The land around the pond was covered with brush, which made the pond nearly inaccessible and not a place most people set out to.
However, Richard Minnick, who was named steward of Toby’s Pond earlier this year, has been leading an effort to change the landscaping and perception of the area.
“What was done is Charlie Edward and Brian Swan did the grating along the road and mowing of the main field and along the edges, clearing brush and shrub. They were using their heavy equipment doing that. John Smith and Jeff Smith helped dig post holes to put in signs,” Minnick said. “Mike Bouchard was cutting and clearing brush, and his daughter Annalie was helping us with that and helping clear up garbage.”
Minnick pointed out that there were many other people who came when they had the time to help transform the park.
“People come down when they can just to devote some time,” Minnick said.
The work has paid off in the amount of activity that the pond now sees.
“There’s fishing, kayaking, canoeing, a hiking trail and a number of people that go there that look at wildlife,” Economic Development Commission Chair Jeremy Rodorigo said. “There are people who go out there because they want to bring their dog for a walk. Some people want to do serious kayaking or canoeing. Some people say they pull out some good fish out of there.”
It is not just a few people who are now using the pond.

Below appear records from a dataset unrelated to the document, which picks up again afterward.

First-principles data

PET-OMAD-S+D3(BJ) (machine-learned potential) run on indium monotelluride (space group P6_3/mmc, #194), +1.5% [11-20] uniaxial strain (remark: without LO-TO splitting) finished: highest optical phonon frequency at Γ = 207 cm^-1
PET-OMat-S (machine-learned potential) run on Ga6PAs2Sb3 (space group P3m1, #156) (remark: without LO-TO splitting) finished: highest optical phonon frequency at Γ = 331 cm^-1
PBEsol run on InGaPAs (space group P3m1) (remark: without LO-TO splitting) finished: highest optical phonon frequency at Γ = 338 cm^-1
PBE+D3(BJ) run on gallium(III) arsenide, -0.8% [110] uniaxial strain (remark: without LO-TO splitting) finished: highest optical phonon frequency at Γ = 271 cm^-1; vs measured: unstrained GaAs (F-43m): highest zone-centre phonon 267.5 cm⁻¹ (zone-centre TO phonon)
PET-OMAD-S (machine-learned potential) run on InSc3Al2N6 (space group P3m1) (remark: without LO-TO splitting) finished: highest optical phonon frequency at Γ = 748 cm^-1
GFN1-xTB (tight binding) run on hcp iridium (space group P6_3/mmc, #194) (remark: without LO-TO splitting) finished: highest optical phonon frequency at Γ = 104 cm^-1
MACE-MPA-0 (machine-learned potential) run on HfSiCSn (space group P3m1, #156) (remark: without LO-TO splitting) finished: highest optical phonon frequency at Γ = 716 cm^-1
PBE run on Pb2SnTiO6 (space group R3m, #160), (0001) plane strained biaxially by -2% (remark: without LO-TO splitting) finished: highest optical phonon frequency at Γ = 772 cm^-1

“There are many people down there. Two Saturdays ago there were three kayakers down there at 6 a.m.,” Minnick said.
Minnick explained that people are constantly using the park throughout the day and, during the weekends, it becomes very busy.
“Every time you go by you can look and see kayakers down there,” Minnick said. “The public is using it, and they’re really keeping it clean.”
This park is not attracting only the public, though. A scout from Troop 138 is planning on extending the trail and creating a camp site on the eastern side of the pond for his Eagle Scout Project, according to Minnick.
Camping is not currently allowed at Toby’s Pond. The park is under the jurisdiction of the Board of Selectmen, and it would be up to them to decide whether to allow any additional activities at the park, Minnick said.
The pond runs parallel to the Naugatuck River, just south of the intersection of Route 8 and Route 42.
O&G Industries deeded the pond to Beacon Falls in 2009 as part of a deal with the state Department of Environmental Protection. Before it became Toby’s Pond, the area was a sand and gravel operation for several decades. As part of the deal, O&G converted the area into a recreational park and is responsible for maintaining the barrier between the pond and the river as well as the inlet and outlet spillways to the pond. O&G also provided funds to the town for the upkeep of the area.
Until this year, the area has sat relatively untouched.
Now, the pond is beginning to draw people from surrounding areas as well as from town.
“A lot of people that go there are not from Beacon Falls. There’s a good mix of people from Beacon Falls and outside of Beacon Falls that go there. People are starting to learn there are things in Beacon Falls that are of interest. That’s good in a development sense. Hopefully when they go there they will spend money in town,” Rodorigo said.